Predictive Reachability for Embodiment Selection in Mobile Manipulation Behaviors

TL;DR

Predictive reachability is introduced, a new approach that decides reachability based on predicted trajectories that outperforms previous model-based approaches in both sample efficiency and performance, while also enabling more reasonable embodiment selection based on predictive reachability.

Abstract

Mobile manipulators require coordinated control between navigation and manipulation to accomplish tasks. Typically, coordinated mobile manipulation behaviors have base navigation to approach the goal followed by arm manipulation to reach the desired pose. Selecting the embodiment between the base and arm can be determined based on reachability.

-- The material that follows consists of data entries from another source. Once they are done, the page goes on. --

Task: estimate the AM05 result for t-HfO2 (remark: doubtful).
Answer: hole mass (harmonic mean over directions) 1.217 m_e

Task: estimate the PBEsol result for ScCu2PS2 in I4/mmm (-3% [100] uniaxial strain, lateral dimensions fixed).
Answer: mean distance to the nearest neighbour 2.371 Å, shortest distance from S to its first shell of neighbours 2.279 Å and longest distance from S to its first shell of neighbours 2.564 Å

Task: estimate the HSE06@PBE result for ordered Ga0.375Al0.625As in P3m1 (P3m1 configuration, 38% heteroatomic pairs).
Answer: computed smallest direct gap 1.708 eV

Task: estimate the PBEsol result for 4H-Si in P6_3/mmc.
Answer: shear modulus (Hill average) 60.81 GPa, Young's modulus (Hill average) 150.1 GPa, elastic constant C11 183.7 GPa, elastic constant C12 56.06 GPa and elastic constant C13 41.00 GPa
When Si (Fd-3m) is measured, the shear modulus is 65.97 GPa (298 K) and the Young's modulus is 160 GPa (298 K).

Q: What does PBE give for spinel CdIn2O4 in Fd-3m?
A: The lattice constant a is 9.304 Å, the density is 6.698 g/cm³, the mean distance to the nearest neighbour is 2.212 Å, the shortest distance from In to its first shell of neighbours is 2.209 Å and the longest distance from In to its first shell of neighbours is 2.209 Å.
In experiments on CdIn2O4 (Fd-3m), a = 9.165 Å (spinel) and the density is 6.92 g/cm³ (spinel, powder).

Q: What does PBEsol give for SnBi2Se4 in Cmme?
A: The energy relative to the I-4m2 order is -2.277 meV/atom.

Q: What does r2SCAN+D3(BJ) give for BaMg2Bi2 in P-3m1?
A: The volume is 33.7 Å³ per atom.
In experiments on BaMg2Bi2 (P-3m1), the volume is 33.63 Å³/atom (diffraction).

Q: What does PBE give for Y2Sc3InN6 in Cm (-2.4% isotropic strain within the (001) plane)?
A: The hole mass (harmonic mean over directions) is 0.397 m_e, the energy relative to the unstrained cell is 18.87 meV/atom and the mean in-plane stress, positive in tension is -9.946 GPa.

Simulation summary

According to DFT-r2SCAN, migration of the Cl interstitial in Ta (Im-3m) (highest-energy TS for 3D migration, Cl neighbors: 8 Ta) has a q_Bader(Cl) of -1.15 e and a chlorine atomic volume V from Bader partitioning of 15.0 Å3.

According to ωB97M-V//ωB97X-D3(BJ), gas-phase CO elimination from Ni(CO)2(N2)⁻ yielding Ni(CO)(N2)⁻ (remark: not checked against measurements; the double hybrid and the other functionals disagree) has a dissociation energy (T = 0 K) of 1.49 eV.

[r2SCAN] tantalum nitride (space group P-62m), F interstitial defect (F_i), ground-state configuration, F adjacent to 4 Ta and 6 N: F LVM energy (lowest of 3 modes, fixed host) = 62 meV, intermediate ħω of the three localized F modes in a rigid host lattice = 64 meV, vibrational quantum hν of F in a rigid host (stiffest of three modes) = 64 meV
[r2SCAN] titanium disilicide (space group Fddd), F bound to the Ti vacancy, F with 1 Si and 1 Ti neighbors: F LVM energy (lowest of 3 modes, fixed host) = 29 meV, intermediate ħω of the three localized F modes in a rigid host lattice = 29 meV, vibrational quantum hν of F in a rigid host (stiffest of three modes) = 51 meV
[r2SCAN] platinum (space group Fm-3m), F interstitial defect (F_i), energetically preferred site, F with 4 neighboring Pt (remark: run without spin, though r2SCAN would give the crystal moments): F LVM energy (lowest of 3 modes, fixed host) = 41 meV, intermediate ħω of the three localized F modes in a rigid host lattice = 41 meV, vibrational quantum hν of F in a rigid host (stiffest of three modes) = 41 meV
[r2SCAN] ruthenium monosilicide (space group Pm-3m), F bound to the Ru vacancy, F with 3 Si and 1 Ru neighbors: F LVM energy (lowest of 3 modes, fixed host) = 24 meV, intermediate ħω of the three localized F modes in a rigid host lattice = 31 meV, vibrational quantum hν of F in a rigid host (stiffest of three modes) = 38 meV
Calculated properties

compound & symmetry & functional & result \\
\hline
RhCu & P4/mmm & r²SCAN+rVV10 & net spin moment 0.5 Bohr magnetons per atom \\
PdPtS2 & Pmmm & DFT (r2SCAN) & calculated minimum direct energy gap 0.188 eV \\
InS2Sc & R-3m, no. 166 & DFT-PBEsol & calculated bandgap energy 0.2 eV \\
BaF6Fr2Pb & R3, no. 146 & DFT (r2SCAN) & ΔEf -3.1 eV atom⁻¹ \\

Simulation summary

PBEsol predicts that fluorite CdF2 (space group Fm-3m) (-2% uniaxial deformation along [001]) has a crystallographic density D_x of 6.485 g/cm3, a mean nearest-neighbour distance of 2.322 Å, a distance from fluorine to the closest atom in its first coordination shell of 2.322 Å, a longest F bond length in the first coordination shell of 2.322 Å and a mean lateral strain ε_lat of 0.573 %. Experimentally, unstrained CdF2 (Fm-3m) has a density of 6.33 g/cm³ (298 K).
PBEsol gives rock-salt SrO (space group Fm-3m) a harmonic average of the effective mass of holes over crystal directions of 0.805 mₑ, a Voigt–Reuss–Hill shear modulus of 59.46 GPa, a VRH Young's modulus of 147.3 GPa, an elastic constant C11 of 185.5 GPa and an elastic constant C12 of 47.95 GPa. In experiments on SrO (Fm-3m), the shear modulus is 58.7 GPa, the Young's modulus is 143 GPa (cubic, polycrystal, 293 K, isotropic average from single-crystal data), the C11 is 173 GPa (NaCl type, single crystal, 298 K, adiabatic) and the C12 is 42.5 GPa (single crystal, 240 K).
LDA gives LaIn3 (space group Pm-3m) (+4.5% strain along the [110] axis, no transverse cell relaxation) a computed band-gap energy of 0.00 eV. Experimentally, unstrained LaIn3 (AuCu3 type, Pm-3m) has a band gap of 0 eV (a metal, no gap).
r²SCAN gives AgIn (space group P-3m1) a lowest zone-center optical phonon frequency (negative if imaginary) of 32.90 cm⁻¹.
revPBE predicts that C (space group Fd-3m) (+1% biaxial strain in the (001) plane) has a conduction-band effective mass of 0.40 mₑ. When unstrained C (diamond, Fd-3m) is measured, the electron mass is 0.386 m_e (single crystal, conductivity, time-resolved cyclotron resonance).
r²SCAN gives CaZn2P2 (space group P-3m1) (-2% uniaxial deformation along [0001]) a computed band-gap energy of 1.05 eV.
GW (G0W0@PBE) gives fluorite-type SrCl2 (space group Fm-3m) (+0.5% (110) biaxial strain) a computed band-gap energy of 7.72 eV. Experiment gives unstrained SrCl2 (Fm-3m) a band gap of 7.5 eV.
rSCAN gives GaAl2P2As (space group P3m1) a conduction-band effective mass of 0.34 mₑ.
HSE06@PBE predicts that SrGaSnH (space group P3m1) (-0.8% biaxial strain in the (0001) plane) has a computed band-gap energy of 0.92 eV.
PBEsol on HSE06 bands+SOC gives wurtzite ZnS (space group P6_3mc) a hole drift mobility μ_p (⊥ c, T = 300 K) of 45.98 cm²/Vs, a hole mobility along the c axis at 300 K of 30.75 cm²/Vs, a hole mobility parallel to the applied stress at 300 K of 30.75 cm²/Vs and a mean hole mobility transverse to the applied stress at 300 K of 45.98 cm²/Vs. Experiment gives ZnS (cubic, F-43m) a hole mobility of 0.001 m²/(V s) (298 K). Experiment gives ZnS (phase not stated) a hole mobility of 10 cm²/(V s) (single crystal, 300 K).
MACE-MPA-0 (machine-learned potential) gives GaN (at 9 gigapascals) an atomic volume of 11.1 Å^3/atom. Measurements on GaN (P63mc) at ambient pressure find a volume of 11.52 Å³/atom (diffraction).
MACE-MPA-0 (machine-learned potential) predicts that AuIn2Sn (space group P-6m2) has an elastic constant C11 of 31.17 GPa, an elastic constant C12 of 40.17 GPa, an elastic constant C13 of 37.32 GPa, an elastic constant C33 of 63.44 GPa and an elastic constant C44 of 3.54 GPa.
HSE06@PBE gives GaAl2As3 (space group I-4m2) a computed minimum direct band gap of 2.016 eV.
LDA gives Al4PN3 (space group P-43m) a formation energy per atom of -1.20 eV per atom.
LDA predicts that Al2PSb (space group P-4m2) (+2.4% uniaxial deformation along [110]) has an E_strained − E_unstrained of 3.219 meV per atom and a uniaxial stress (tension positive) of 1.846 GPa.
PBEsol gives Ga3P2N (space group P3m1) an atomic volume of 17.1 Å^3/atom.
Calculated properties

Crystal, Space group, System, Functional, Average volume per atom [Å^3/atom], expt.
ordered Ga0.125Al0.875P, Pm, -1% uniaxial strain along [010], GFN1-xTB (tight binding), 21, -
Cs2Pb2ClBr5, Fmm2, -2.4% biaxial strain in the (010) plane, SevenNet-l3i5 (machine-learned potential), 40, -
Ge4Si5C5, Cm, -, r2SCAN meta-GGA, 14, -
HgO3Si, C2/m, at 4 GPa, MACE-MPA-0 (machine-learned potential), 12, -
BaO3Te, P21/m, -, DFT (PBEsol), 18, volume = 18.76 Å³/atom (diffraction)
O3ScY, R32, -, AM05, 13, -
Mg7V, I4/mmm, -, DFT (PBE), 21, -
FHfN, P-1, -1% biaxial strain in the (001) plane, DFT (PBE), 14, -
AlB3N3As, P3m1, at 2 GPa, r2SCAN+D3(BJ), 11, -
TiWO5, I4mm, at 20 GPa, DFT (PBEsol), 14, -
PdAu3, I4/mmm, +1.5% uniaxial strain along [001], EAM (force field), 16, -
BCMnTb, Pnma, -, DFT (PBE), 12, -
HfTi2, C2/m, -1.2% uniaxial strain along [001], DFT (PBE), 19, -
BiGaAl2Sb4, P-4m2, -, RPBE, 34, -
zinc-blende AsGa, -, -1.5% biaxial strain in the (110) plane, PBEsol+D3(BJ), 22, unstrained AsGa (F-43m): volume = 22.59 Å³/atom (diffraction)
tetragonal BaO2, I4/mmm, -2% biaxial strain in the (110) plane, MACE-MPA-0 (machine-learned potential), 17, unstrained BaO2 (I4/mmm): volume = 16.33 Å³/atom (diffraction)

Calculated properties

[optB88-vdW] (11-20)-oriented WC-type CrC surface, 6.7 Å thick (remark: doubtful): work function = 4.33 eV
[DFT-LDA] (001)-oriented MgAl surface (space group Fd-3m, No. 227), 10.6 Å thick (remark: doubtful: the k-mesh, or the interpolation on it, may be too coarse): work function = 4.06 eV
[DFT (PBE)] (001)-oriented Ta3Ge5Si surface (space group C2, No. 5), 20.3 Å thick: work function = 4.43 eV
[r²SCAN+rVV10] B20 NiSi (space group P213), (001) surface, 8.9 Å film: work function = 4.86 eV [experiment: NiSi (Pnma): work function 4.82 eV]
[DFT (PBEsol)] (001)-oriented Co2Pd surface (space group Immm, No. 71), 7.9 Å thick: work function = 4.28 eV
[vdW-DF-cx] Fe3Ni2 (space group Immm), (001) surface, 13.3 Å film: work function = 3.94 eV
[revPBE] TiPtSi2 (space group Pmn21), (010) surface, 11.2 Å film: work function = 3.82 eV
[DFT-LDA] (11-20)-oriented InNbSi2 surface (space group R3m, No. 160), 6.9 Å thick: work function = 4.58 eV
[DFT (r2SCAN)] (110)-oriented CoNiGeSi surface (space group Pmm2, No. 25), 6.7 Å thick: work function = 4.77 eV
[DFT (r2SCAN)] (11-20)-oriented SnPb2SeTe2 surface (space group P-3m1, No. 164), 6.6 Å thick: work function = 4.30 eV
[DFT (PBEsol)] (0001)-oriented Hg3Li surface (space group P6_3/mmc, No. 194), 4.8 Å thick: work function = 3.80 eV
[RPBE] (111)-oriented Ru3Sb surface (space group Pm-3m, No. 221), 4.5 Å thick: work function = 4.01 eV
[DFT (PBEsol)] (110)-oriented MgLiSn surface (space group F-43m, No. 216), 4.5 Å thick: work function = 3.44 eV
[DFT (PBEsol)] AlSb, (110) surface slab, approximately 13 Å thick, with N on the outermost Sb sites: work function = 4.73 eV
[DFT (PBEsol)] (100)-oriented OsS2 surface (space group Pnnm, No. 58), 9.0 Å thick: work function = 4.99 eV
[DFT-LDA] (010)-oriented PdNiGaAs surface (space group Pmn2_1, No. 31), 11.3 Å thick: work function = 4.99 eV
[optB88-vdW] (11-20)-oriented TiTaCAl surface (space group R3m, No. 160), 4.6 Å thick: work function = 4.06 eV
[optB88-vdW] (010)-oriented Zr2NbCN2 surface (space group Imm2, No. 44), 4.5 Å thick: work function = 3.05 eV
[DFT (r2SCAN)] (10-10)-oriented hexagonal close-packed Y surface, 6.2 Å thick: work function = 3.32 eV [experiment: Y (hcp, P63/mmc): work function 3.1 eV (polycrystal)]
[DFT (PBE)] La2NiSi3 (space group P-6m2), (11-20) surface, 6.0 Å film: work function = 3.45 eV
[DFT (PBEsol)] (010)-oriented YTaSi2 surface (space group Pmc2_1, No. 26), 5.3 Å thick: work function = 3.47 eV
[DFT (PBE)] (001)-oriented B19 TiPt surface (space group Pmma, No. 51), 9.6 Å thick: work function = 3.45 eV
[DFT-LDA] (100)-oriented Sc4AlN5 surface (space group C2/m, No. 12), 18.2 Å thick: work function = 3.39 eV
[AM05] (10-10)-oriented HfTi2N3 surface (space group P-3m1, No. 164), 7.9 Å thick: work function = 3.64 eV
[PW91] Nb2RhGa (space group Pmmm), (110) surface, 11.6 Å film: work function = 4.69 eV
[DFT (PBE)] (11-20)-oriented YTaC2 surface (space group R-3m, No. 166), 4.9 Å thick: work function = 3.50 eV
[DFT (r2SCAN)] (100)-oriented CaMn2Ge2 surface (space group I4/mmm, No. 139), 7.9 Å thick (remark: doubtful): work function = 3.90 eV
[DFT (PBE)] (110)-oriented FeCo2Si surface (space group Fm-3m, No. 225), 5.9 Å thick: work function = 4.81 eV
[DFT (PBEsol)] (100)-oriented Cs2CuNbSe4 surface (space group Fddd, No. 70), 7.1 Å thick: work function = 3.74 eV
[DFT-LDA] GeTe, (100) surface slab, approximately 12 Å thick, with Cd on the outermost Ge sites: work function = 4.99 eV
[DFT (PBEsol)] (100)-oriented K3AuGe4 surface (space group Pmmn, No. 59), 9.9 Å thick: work function = 2.95 eV
[DFT (PBEsol)] (100)-oriented Hf5ZrN6 surface (space group C2/m, No. 12), 9.7 Å thick: work function = 3.10 eV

Computed values

Compound; Symmetry; Functional; Calculated smallest direct gap [eV]; Calculated E_g^SOC [eV]
KLiCrO4 (potassium lithium chromium oxide); Pna21; HSE; 4.29; 4.29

Task: estimate the r2SCAN meta-GGA result for the Σ19 (532)[-111] symmetric tilt grain boundary in bcc Ta (remark: may depend on the cell's size).
Answer: minimum Ta–Ta separation 2.63 Å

GGA-PBEsol gives a neutral Ti-on-Co antisite defect (Ti_Co) in Ti7Co3 in #186 (40-atom cell, Ti-rich) a defect formation enthalpy ΔH_f of 0.9 eV. PET-MAD-S 1.6 (machine-learned potential) predicts that a neutral Bi vacancy in SrAgBiSe3 in P21/m (24-atom cell, from the pure elements) has a defect formation enthalpy ΔH_f of 3.4 eV. MACE-MPA-0 (machine-learned potential) predicts that a neutral Al-on-Sb antisite defect (Al_Sb) (site 2 of 3) in Ga6AlAsSb6 in #44 (28-atom cell, from the pure elements) has a defect formation enthalpy ΔH_f of 1.1 eV. r2SCAN+D3(BJ)-ATM gives a neutral Ga-on-P antisite defect (Ga_P) (site 6 of 8) in In4Ga3AlP8 in #6 (32-atom cell, from the pure elements) (remark: doubtful) a defect formation enthalpy ΔH_f of 2.9 eV.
Q: What does r2SCAN+rVV10 give for NiI2Br2 (space group C2/m, No. 12)?
A: The density is 5.50 g/cm3, the E_compound − E_competing phases is 102 meV/atom and the cohesive energy (E_coh) is 2.47 eV per atom.

Q: What does DFT (r2SCAN) give for Na2SnTeO6 (space group R3, No. 146)?
A: The ΔHf is -1.68 eV per atom.

Task: estimate the DFT (PBE) result for CaAgBi (space group P6_3mc, No. 186).
Answer: density 7.26 g/cm3, E_compound − E_competing phases -47 meV/atom, cohesive energy (E_coh) 2.89 eV per atom and density of states at the Fermi level 0.03 per eV per atom

Q: What does r2SCAN+rVV10 give for Fr2TeAt6 (space group P-3m1, No. 164)?
A: The ΔHf is -0.73 eV per atom.

Task: estimate the r2SCAN+U+rVV10 result for AgPdCrF6 (space group R3, No. 146).
Answer: mean atomic volume 13.6 Å³/atom

Q: What does r2SCAN+rVV10 give for Rb2LiWCl6 (space group Fm-3m, No. 225)?
A: The computed smallest direct gap is 2.19 eV.

Q: What does DFT (PBE) give for La2HfO2N2 (space group I4/mmm, No. 139)?
A: The mean atomic volume is 15.8 Å³/atom.

Q: What does hybrid DFT (HSE06) give for Li7Ag5Se6 (space group P1, No. 1)?
A: The computed bandgap energy is 1.78 eV.

Q: What does DFT (r2SCAN) give for RbHgF4 (space group Cmmm, No. 65)?
A: The maximum local moment m_max is 0.30 μB, the μ0M is 0.00 T and the energetic preference for ferromagnetism over the lowest-lying alternative ordering is -41 meV per magnetic atom.

Task: estimate the AFQMC on cohesion (with the RPA's size correction) result for BeBCN3 (space group P21).
Answer: AFQMC cohesive energy 6.06 eV per atom and ratio of the correlation contribution to the total cohesive energy 33 %

Task: estimate the r2SCAN+D3 result for iodine (space group I4/mmm, No. 139).
Answer: density 4.47 g/cm3, E_compound − E_competing phases 189 meV/atom and density of states at the Fermi level 1.53 per eV per atom
When I2 (Cmce) is measured, the density is 4.94 g/cm³.

Q: What does r2SCAN+rVV10 give for FeOBr (space group P21/c)?
A: The mean atomic volume is 20.7 Å³/atom.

Previous methods evaluate reachability by computing inverse kinematics and activate arm motions once solutions are identified. In this study, we introduce a new approach called predictive reachability that decides reachability based on predicted arm motions. Our model utilizes a hierarchical policy framework built upon a world model. The world model allows the prediction of future trajectories and the evaluation of reachability. The hierarchical policy selects the embodiment based on the predicted reachability and plans accordingly. Unlike methods that require prior knowledge about robots and environments for inverse kinematics, our method only relies on image-based observations. We evaluate our approach through basic reaching tasks across various environments. The results demonstrate that our method outperforms previous model-based approaches in both sample efficiency and performance, while enabling more reasonable embodiment selection based on predictive reachability.

Figures (10)

• Figure 1: Embodiment selection based on predictive reachability. It prefers the arm when goal-reaching is predicted within imagined rollouts. Otherwise, the base is selected to move.
• Figure 2: Demonstrations of coordinated mobile manipulation behaviors. Each has two stages where arm motions are activated after the base has approached the goal.
• Figure 3: Overview of MMDirector. MMDirector comprises a world model and a three-level hierarchical policy. The world model compresses observations into latent states and predicts ahead in that latent space. It is trained through observation reconstruction and learns to predict task rewards and collisions, which are used for reachability evaluations. The selector takes the current state and two stage goals from demonstrations as input to determine embodiment selection. The manager, conditioned on the final goal and embodiment selection, produces discrete codes that are decoded into subgoals within the latent space. The worker generates actions conditioned on subgoals, which are masked by the embodiment selection. All three levels of the policy are trained concurrently using actor-critic algorithms to maximize their respective reward functions.
• Figure 4: Evaluation of predictive reachability. From one latent state, a rollout is predicted. Task rewards and collisions are then predicted given the rollout. Predictive reachability is identified if the sequence of task rewards and collisions satisfies the conditions.
• Figure 5: Evaluation environments. We prepare four environments to evaluate models. In all environments, the robot is to reach its end-effector to the goal marked by a black sphere. (a) Empty: No obstacle and no collision are considered. (b) Obstacle for base: A fixed block is placed between the robot and the goal, which impedes base motions but has no effect on arm motions near the goal. (c) Obstacle for arm: A block is placed below the goal. A stick is placed diagonally in front of the goal, hindering arm motions from one side. (d) Realistic room: A room space. The goal is located at the corner of one table.